The IRD has released this paper because DeFi use is growing, and the old tax rules (designed before blockchain) create uncertainty. The consultation period lasted six weeks, which is shorter than some other tax consultations, showing the topic's priority.
For scale: In 2024, IRD identified 227,000 unique crypto users in New Zealand who made about 7 million transactions worth $7.8 billion. Other estimates put user counts at over 350,000 New Zealanders.
While newer figures vary slightly, the numbers show hundreds of thousands of Kiwis are involved in crypto, with billions in activity each year.
This paper does not make final rules - it shares IRD's starting position and asks for feedback on how these activities work in practice, any gaps in understanding, and real-world issues.
Final guidance will come later, but the views signal closer attention to DeFi as tools like the OECD Crypto-Asset Reporting Framework begin in April 2026, giving IRD more data on transactions.
BlockchainNZ and Cryptocurrency NZ have both lodged submissions.

Nic Turnbull In Christchurch presenting to a room of Bitcoin, crypto and DeFi users.
What this means for Users
Nic Turnbull, co-founder of Crypto Consulting NZ, Cryptocurrency NZ and member of the Blockchain NZ Council described the consultation as addressing a mismatch between old tax laws and new technology.
"Their starting position is that most of these activities trigger a taxable disposal, so every time you move crypto through a protocol you could have a tax bill to work out."
He pointed to everyday challenges for users.
"Honestly it's a bit of a mess for ordinary people," Turnbull said.
"Wrapping ETH to use on another network shouldn't be a taxable event, your economic position hasn't changed, but under IRD's current thinking it is."
Businesses faced steeper hurdles.
"For Kiwi businesses building on DeFi it's even worse, you can't build with confidence when you don't know if interacting with your own tech creates a tax liability," he said.
Turnbull urged participation before the deadline.
"Submissions close this Thursday so it's pretty time sensitive if anyone wants to have their say," he said.
The paper's views aligned with broader trends, where DeFi users risked unexpected tax bills from routine interactions, potentially deterring adoption without clearer rules.
Turnbull advocated for tailored approaches.
"Our view is crypto needs its own rules, full stop," he said.
"Shoehorning it into property tax laws written before blockchain existed just doesn't work."
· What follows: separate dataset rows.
{"formula": "tetragonal ZnAl2Se4 (zinc aluminum selenide)", "sg": "P-42c, no. 112", "experimental value": "ZnAl2Se4 (chalcopyrite type, I-4): density = 4.37 g/cm³", "xc": "DFT (r2SCAN)", "crystallographic density Dx [g/cm³]": 3.89, "ΔE vs. competing phases [meV/atom]": 129, "cohesion energy [eV/atom]": 3.54}
{"formula": "orthorhombic YBiS3 (yttrium bismuth sulfide)", "sg": "Pnma, no. 62", "xc": "DFT (r2SCAN)", "crystallographic density Dx [g/cm³]": 5.01, "cohesion energy [eV/atom]": 4.45}
{"formula": "rhombohedral SiB2O5", "sg": "R32, no. 155", "xc": "r2SCAN+rVV10", "crystallographic density Dx [g/cm³]": 1.87, "ΔE vs. competing phases [meV/atom]": 56, "cohesion energy [eV/atom]": 6.66}
{"formula": "α-Zr", "sg": "P6_3/mmc, no. 194", "experimental value": "density = 6490 kg/m³ (343 K), cohesive energy = 610 kJ/mol (heat of sublimation)", "xc": "DFT (r2SCAN)", "crystallographic density Dx [g/cm³]": 6.45, "ΔE vs. competing phases [meV/atom]": 12, "cohesion energy [eV/atom]": 5.68, "DOS at EF [per eV per atom]": 0.76}
{"formula": "tetragonal Ba2In2SnN4 (barium indium tin nitride)", "sg": "P4/mmm, no. 123", "xc": "DFT (r2SCAN)", "crystallographic density Dx [g/cm³]": 5.20, "ΔE vs. competing phases [meV/atom]": 155, "cohesion energy [eV/atom]": 3.82, "DOS at EF [per eV per atom]": 0.50}
{"formula": "monoclinic SnNb2O5 (tin niobium oxide)", "sg": "Pc, no. 7", "xc": "r2SCAN+rVV10", "crystallographic density Dx [g/cm³]": 5.77, "ΔE vs. competing phases [meV/atom]": 54, "cohesion energy [eV/atom]": 6.42, "DOS at EF [per eV per atom]": 0.09}
{"formula": "orthorhombic intermetallic La3Sn", "sg": "Cmcm, no. 63", "xc": "DFT (r2SCAN)", "crystallographic density Dx [g/cm³]": 6.89, "ΔE vs. competing phases [meV/atom]": 15, "cohesion energy [eV/atom]": 4.29, "DOS at EF [per eV per atom]": 1.06}
{"formula": "monoclinic CuFeCrO3 (copper iron chromium oxide)", "sg": "P2_1/m, no. 11", "xc": "r2SCAN+U", "crystallographic density Dx [g/cm³]": 5.56, "ΔE vs. competing phases [meV/atom]": 79}
{"formula": "orthorhombic BaHfTe2 (barium hafnium telluride)", "sg": "Cmcm, no. 63", "xc": "DFT (r2SCAN)", "crystallographic density Dx [g/cm³]": 6.67, "ΔE vs. competing phases [meV/atom]": 75, "cohesion energy [eV/atom]": 4.63, "DOS at EF [per eV per atom]": 0.23}
{"formula": "tetragonal TcTa2K3O8F", "sg": "P4/mmm, no. 123", "xc": "DFT (r2SCAN)", "crystallographic density Dx [g/cm³]": 6.28, "ΔE vs. competing phases [meV/atom]": 60, "cohesion energy [eV/atom]": 5.84, "DOS at EF [per eV per atom]": 0.17}
{"formula": "Hf3Pd4Bi4", "sg": "P-43m", "xc": "DFT (r2SCAN)", "crystallographic density Dx [g/cm³]": 11.27, "cohesion energy [eV/atom]": 4.53}
{"formula": "tetragonal ZnHfN (zinc hafnium nitride)", "sg": "P4/nmm, no. 129", "xc": "DFT (r2SCAN)", "crystallographic density Dx [g/cm³]": 11.49, "ΔE vs. competing phases [meV/atom]": 63, "cohesion energy [eV/atom]": 5.42, "DOS at EF [per eV per atom]": 0.27}
{"formula": "tetragonal BaLaV2O6 (barium lanthanum vanadium oxide)", "sg": "I-4m2, no. 119", "xc": "r2SCAN+U", "crystallographic density Dx [g/cm³]": 6.49, "ΔE vs. competing phases [meV/atom]": 44}
{"formula": "hexagonal Mg5Se3S2", "sg": "P6_3/mmc, no. 194", "xc": "r2SCAN+rVV10", "crystallographic density Dx [g/cm³]": 3.65, "ΔE vs. competing phases [meV/atom]": 36, "cohesion energy [eV/atom]": 3.86}
{"formula": "trigonal Lu6MnCo9Si2 (lutetium manganese cobalt silicide)", "sg": "P-3m1, no. 164", "xc": "DFT (r2SCAN)", "crystallographic density Dx [g/cm³]": 10.56, "ΔE vs. competing phases [meV/atom]": 41, "cohesion energy [eV/atom]": 4.84, "DOS at EF [per eV per atom]": 0.45}
{"formula": "orthorhombic CaCuNiTe3 (calcium copper nickel telluride)", "sg": "Cmcm, no. 63", "xc": "DFT (r2SCAN)", "crystallographic density Dx [g/cm³]": 6.37, "ΔE vs. competing phases [meV/atom]": 197, "cohesion energy [eV/atom]": 3.46, "DOS at EF [per eV per atom]": 0.43}
{"formula": "rhombohedral ZnPtCrO3 (zinc platinum chromium oxide)", "sg": "R-3m, no. 166", "xc": "r2SCAN+U", "crystallographic density Dx [g/cm³]": 8.71, "ΔE vs. competing phases [meV/atom]": 100, "DOS at EF [per eV per atom]": 0.06}
{"formula": "orthorhombic CuZnGaS3 (copper zinc gallium sulfide)", "sg": "I2_12_12_1, no. 24", "xc": "DFT (r2SCAN)", "crystallographic density Dx [g/cm³]": 4.32, "ΔE vs. competing phases [meV/atom]": 3, "cohesion energy [eV/atom]": 3.64}
{"formula": "orthorhombic W4MnSi2 (tungsten manganese silicide)", "sg": "Cmme, no. 67", "xc": "DFT (r2SCAN)", "crystallographic density Dx [g/cm³]": 14.38, "ΔE vs. competing phases [meV/atom]": -5, "cohesion energy [eV/atom]": 6.53, "DOS at EF [per eV per atom]": 0.40}
{"formula": "monoclinic Ni2InSb3 (nickel indium antimonide)", "sg": "P2_1, no. 4", "xc": "r2SCAN+rVV10", "crystallographic density Dx [g/cm³]": 8.00, "ΔE vs. competing phases [meV/atom]": 85, "cohesion energy [eV/atom]": 3.64, "DOS at EF [per eV per atom]": 0.39}
{"formula": "CaNiN2", "sg": "Ibam", "xc": "DFT (r2SCAN)", "crystallographic density Dx [g/cm³]": 3.24, "ΔE vs. competing phases [meV/atom]": 105, "cohesion energy [eV/atom]": 4.55, "DOS at EF [per eV per atom]": 0.11}
{"formula": "Fe8Sn", "sg": "R-3", "xc": "DFT (r2SCAN)", "crystallographic density Dx [g/cm³]": 8.26, "ΔE vs. competing phases [meV/atom]": 24, "cohesion energy [eV/atom]": 4.49, "DOS at EF [per eV per atom]": 0.51}
{"formula": "hexagonal Mn2V3O8 (manganese vanadium oxide)", "sg": "P6_3, no. 173", "xc": "r2SCAN+U", "crystallographic density Dx [g/cm³]": 4.49, "ΔE vs. competing phases [meV/atom]": 38}
{"formula": "cubic K6CaSi8 (potassium calcium silicide)", "sg": "Pa-3, no. 205", "case": "no spin", "xc": "DFT (r2SCAN)", "crystallographic density Dx [g/cm³]": 1.55, "cohesion energy [eV/atom]": 3.10}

He proposed practical relief.
"We also want to see a $1,000 de minimis GST threshold for everyday purchases, buying groceries, coffee, that kind of thing," Turnbull said.
"Nobody should have to file a tax calculation because they bought a flat white with crypto."
Such changes could ease burdens on New Zealand's crypto community, encouraging growth and innovation while maintaining fiscal integrity.

Matt Shallcrass, one of New Zealand’s veteran crypto tax accountants
Signs of the Industry Maturing
Matt Shallcrass, New Zealand crypto tax expert and director of Optima Chartered Accountants, viewed the consultation as a sign of DeFi's maturation.
"It indicates that IRD see DeFi activity as becoming mainstream and that clearer guidance is needed," Shallcrass said.
"Many of the current tax rules were designed for traditional investments, which makes applying them to decentralised protocols complex."
He saw it as a chance for improvement.
"This is a good opportunity to clarify how activities like staking, lending and liquidity should be treated," he said.
Shallcrass highlighted benefits for the sector.
"Greater tax clarity would be positive for the NZ crypto community," he said.
"Uncertainty is one of the biggest barriers for compliance."
On an ideal framework, he emphasised pragmatism.
"It should focus on clear taxable events and practical compliance," Shallcrass said.
"In most cases tax should arise when value is realised or when a user receives an actual economic benefit, such as staking rewards."
His perspective echoed calls for rules that matched DeFi's realities, avoiding over-taxation of non-economic shifts.
The consultation's outcomes could influence how Inland Revenue finalises guidance, impacting users as reporting ramps up next month.